He says the first thing he did was have a meeting with the employees telling them he hoped they could get through this sooner rather than later. He told them if they didn’t feel comfortable with working that they would still have a job when they returned. “Only one waiter out of 28 employees was afraid to work. He lives with his parents. Mylonas adds all of the part-time employees did the honorable thing and gave their shifts to the full-time employees with families and kids.
Then it was crunch time, so “I said ’dad, go home.’ I haven’t seen him in five weeks. He is going stir crazy. He has worked his whole life.” Chris and Damon have more than 60 years of experience between them in the restaurant business. Mylonas says his dad told him yesterday he was just going to get in the car and come to work.
BUSINESS is down 50-70 percent depending on the day, “and we are barely making it. Business is crawling, not walking. But people still order everything. They will ask me the special of the day.” And he still makes prime rib on Friday nights, and it still sells out. The best seller is the chicken souvlaki. “We still use the same amount of chicken. I think people want comfort food.”
Mylonas says they immediately did lots of mass marketing on the internet, and he signed up for Door Dash delivery service as well as offering home delivery. Still the most popular is the curbside delivery, where people call in orders and then pick them up outside the restaurant. “We run out with gloves and masks on. But there are some people who just want to walk in anyway and say hi.
There have been a lot of very generous people who tip the carry out orders in the same way as they would for in-restaurant dining.” Others have bought large gift certificates because they know they will use them later. The neighborhood has kept them going.

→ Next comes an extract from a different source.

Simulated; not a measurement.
{"formula": "WCrMn", "space_group": "Imma", "property": "electric field gradients and quadrupole couplings", "method": {"name": "r²SCAN", "program": "dft", "known_error": "In our tests on 74 crystals, none a known magnet or with a U, 83 quadrupole couplings lay typically 10% from the measured ones, but small ones can be far off, and in four salts with nearly degenerate d orbitals Fe's Mössbauer splittings were mostly 1.6 to 3 times too large."}, "notes": ["The gradients are for atoms at rest. Vzz is the tensor's principal value of largest size. A coupling is the size of eQVzz/h, for the isotope's tabulated quadrupole moment Q (Stone, IAEA, INDC(NDS)-0833, 2021).", "Spin–orbit coupling is left out, which can move the gradients at and beside W. In our tests it moved some heavy elements' by next to nothing, and Bi's in Bi₂Se₃ by over half.", "We haven't compared a gradient at W with measurement, so the known error doesn't cover it.", "The remaining notes are on the crystal's structure and ground state.", "r²SCAN puts the magnetic metals Cr, Fe and Co too low in energy beside many of their compounds, so one that has been made can seem unstable, most of all where that element is among its competing phases.", "A non-collinear magnetic order, of which none was calculated, may be lower.", "r²SCAN can give a metal moments that are too large, or that the real one lacks, and can choose the wrong order."], "caution": "Some of these results are doubtful; see the notes after them.", "structure": {"cell": {"a": 4.706, "b": 4.866, "c": 6.743}, "sites": [["W", "4e", 0, 0.25, 0.6252], ["Cr", "4c", 0.25, 0.25, 0.25], ["Mn", "4a", 0, 0, 0]], "relaxed_in": "r²SCAN", "starting_structure": "a calculated one from the Alexandria database"}, "values": {"sites": {"W": {"Vzz_1e21_V_per_m2": -4.94, "asymmetry": 0.71}, "Cr": {"Vzz_1e21_V_per_m2": 2.06, "asymmetry": 0.82, "isotope": "53Cr", "quadrupole_coupling_size_MHz": 7.48, "highest_NQR_line_MHz": 4.13}, "Mn": {"Vzz_1e21_V_per_m2": -2.01, "asymmetry": 0.94, "Vzz_axis": "at 67° to its shortest bond (to Cr)", "isotope": "55Mn", "quadrupole_coupling_size_MHz": 16.0, "highest_NQR_line_MHz": 4.29}}}, "ground_state": {"method": "r²SCAN", "program": "dft", "energy_above_hull_meV_per_atom": 201, "magnetic_order": "antiferromagnetic"}, "notes_on_the_results": {"notes": ["By Löwdin's projections, Mn's d orbitals hold 5.81 electrons, and dxy + dx²−y² − (dxz + dyz)/2 − dz² is −0.08, with z along the axis of Vzz. These counts move charge from anions to cations, so they compare only between sites with like neighbours, and to about 0.03 electron. A positive imbalance makes Vzz more positive, but uneven p orbitals, which aren't counted, often outweigh it.", "At W and Cr, a coarser mesh of k-points may change the gradient by up to a quarter, or by 0.04 × 10²¹ V/m² where it is small.", "The gradients are those of the magnetic state, whose order, uneven filling of the orbitals or slight distortion can give a site a gradient or an asymmetry that the structure's symmetry forbids. Where it makes a site's atoms differ, the largest is given. Vzz runs from −1.86 to +2.06 at Cr. An NQR line leaves out the hyperfine field of that order, which would split it.", "Where the asymmetry is near 1, Vzz's sign and axis say little.", "The remaining notes are on the crystal's structure and ground state.", "In its magnetic order, a distortion strains the crystal by up to 0.8%, which is averaged out in the structure that is given."]}, "run_times": {"this_property": ["r²SCAN single point with electric field gradients, 2 runs (12 atoms, spin-polarised): 51 s (605 k-points) and 92 s (1,372 k-points) on 16 vCPUs (AMD EPYC).", "r²SCAN single point (12 atoms, 576 k-points, spin-polarised): 50 s on 16 vCPUs (AMD EPYC).", "Together these used 51 vCPU-minutes."]}}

Mylonas says they applied for an SBA Paycheck Protection Program loan but didn’t hear back from their bank. “When all is said and done, it is very obvious what happened.” He explains all of the big businesses got their loans, and the small ones didn’t. “It’s reprehensible.” He says that when this is over, he is going to change to a small community bank.

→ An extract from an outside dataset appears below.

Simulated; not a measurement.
{"formula": "SrPb2CdCl8", "space_group": "P2/m", "property": "effective masses", "method": {"name": "r²SCAN+rVV10 without spin–orbit coupling or phonons, as the bare bands' conductivity masses, averaged over each edge's carriers at 300 K", "program": "The DFT code and BoltzTraP2 26.3.1", "known_error": "Without spin–orbit coupling, masses in compounds of Tl, Pb, Bi, Po or At can be far off, and in our tests on two lead chalcogenides were about four times the measured ones or more."}, "notes": ["A carrier's mass is the harmonic mean over directions.", "The distance to the next band is the least at one k-point, among the states within 0.1 eV of the edge.", "Spin–orbit coupling on its heavy atoms can change the masses markedly.", "Coordinates of k are in the reciprocal axes of the conventional cell.", "The remaining notes are on the crystal's structure and ground state.", "Without spin–orbit coupling, the gap in r²SCAN+rVV10 of a halide of Tl or Pb is typically about 10% too narrow.", "With spin–orbit coupling a gap in r²SCAN+rVV10 is usually too narrow, so it needn't be nearer the real one than the gap without."], "structure": {"cell": {"a": 6.387, "b": 8.515, "c": 6.548, "beta": 90.05}, "sites": [["Sr", "1a", 0, 0, 0], ["Pb", "2l", 0.5, 0.2606, 0.5], ["Cd", "1b", 0, 0.5, 0], ["Cl", "2m", 0.2515, 0, 0.639], ["Cl", "2n", 0.2292, 0.5, 0.6647], ["Cl", "4o", 0.2383, 0.27, 0.1401]], "relaxed_in": "r²SCAN+rVV10", "starting_structure": "a calculated one from the Alexandria database"}, "values": {"electron_mass_mₑ": 1.3, "electron_masses_by_direction_mₑ": {"at 11° from [10−1]": 0.83, "at 12° from [101]": 1.5, "along b": 2.5}, "electron_density_of_states_mass_mₑ": 2.3, "effective_density_of_conduction_states_at_300_K_per_cm3": 9e+19, "conduction_bottom_at": "near k = (0.3, 0, 0.35)", "distance_to_the_next_conduction_band_eV": 0.39, "hole_mass_mₑ": 1.2, "hole_masses_by_direction_mₑ": {"at 15° from [101]": 0.56, "at 16° from [10−1]": 2.0, "along b": 3.7}, "hole_density_of_states_mass_mₑ": 1.5, "effective_density_of_valence_states_at_300_K_per_cm3": 4.8e+19, "valence_top_at": "zone-boundary point k = (0.5, 0, 0)", "distance_to_the_next_valence_band_eV": 0.23}, "ground_state": {"method": "r²SCAN+rVV10", "program": "dft", "energy_above_hull_meV_per_atom": 71, "magnetic_order": "none"}, "run_times": {"this_property": ["r²SCAN+rVV10 single point with band energies, 5 runs (12 atoms, 36 k-points): from 5 s (bands at 52 k-points) to 18 s (bands at 277 k-points) on 16 vCPUs, summing to 55 s.", "r²SCAN+rVV10 single point with band energies (12 atoms, 36 k-points, bands at 1 k-point): 9 s on 4 vCPUs (Intel Xeon).", "BoltzTraP2, band interpolation and Boltzmann transport (12 atoms, 4 bands, 547 irreducible k-points): 6 s on 4 vCPUs (Intel Xeon).", "Together these used 16 vCPU-minutes."]}}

THE BIGGEST CHALLENGE is not knowing how long this is going to last. “The employees are scared. They don’t know what’s going to happen next.” Rent is still due; bills keep coming in. The restaurant is still using the same amount of gas and electricity. He says, “I know it is going to end, but then what next.
And for my part, the challenge is working 12 hours a day for 6 weeks straight and then taking measures at home where I do not come in close contact with the family due to possible daily exposure. I just want things to get back to normal where I’ll be able to hug and kiss my kids again.”
Mylonas bought an infrared thermometer to test his employees for fever each day. “Actually, I bought two.” He is looking for more. “You never know. There might be a rule someday that everyone in a public place has to have their temperature taken, and there could be a run on thermometers.”
Mylonas says the community has shown how much they care. “We’re lucky to be in McLean. There are a lot of good hearts here.”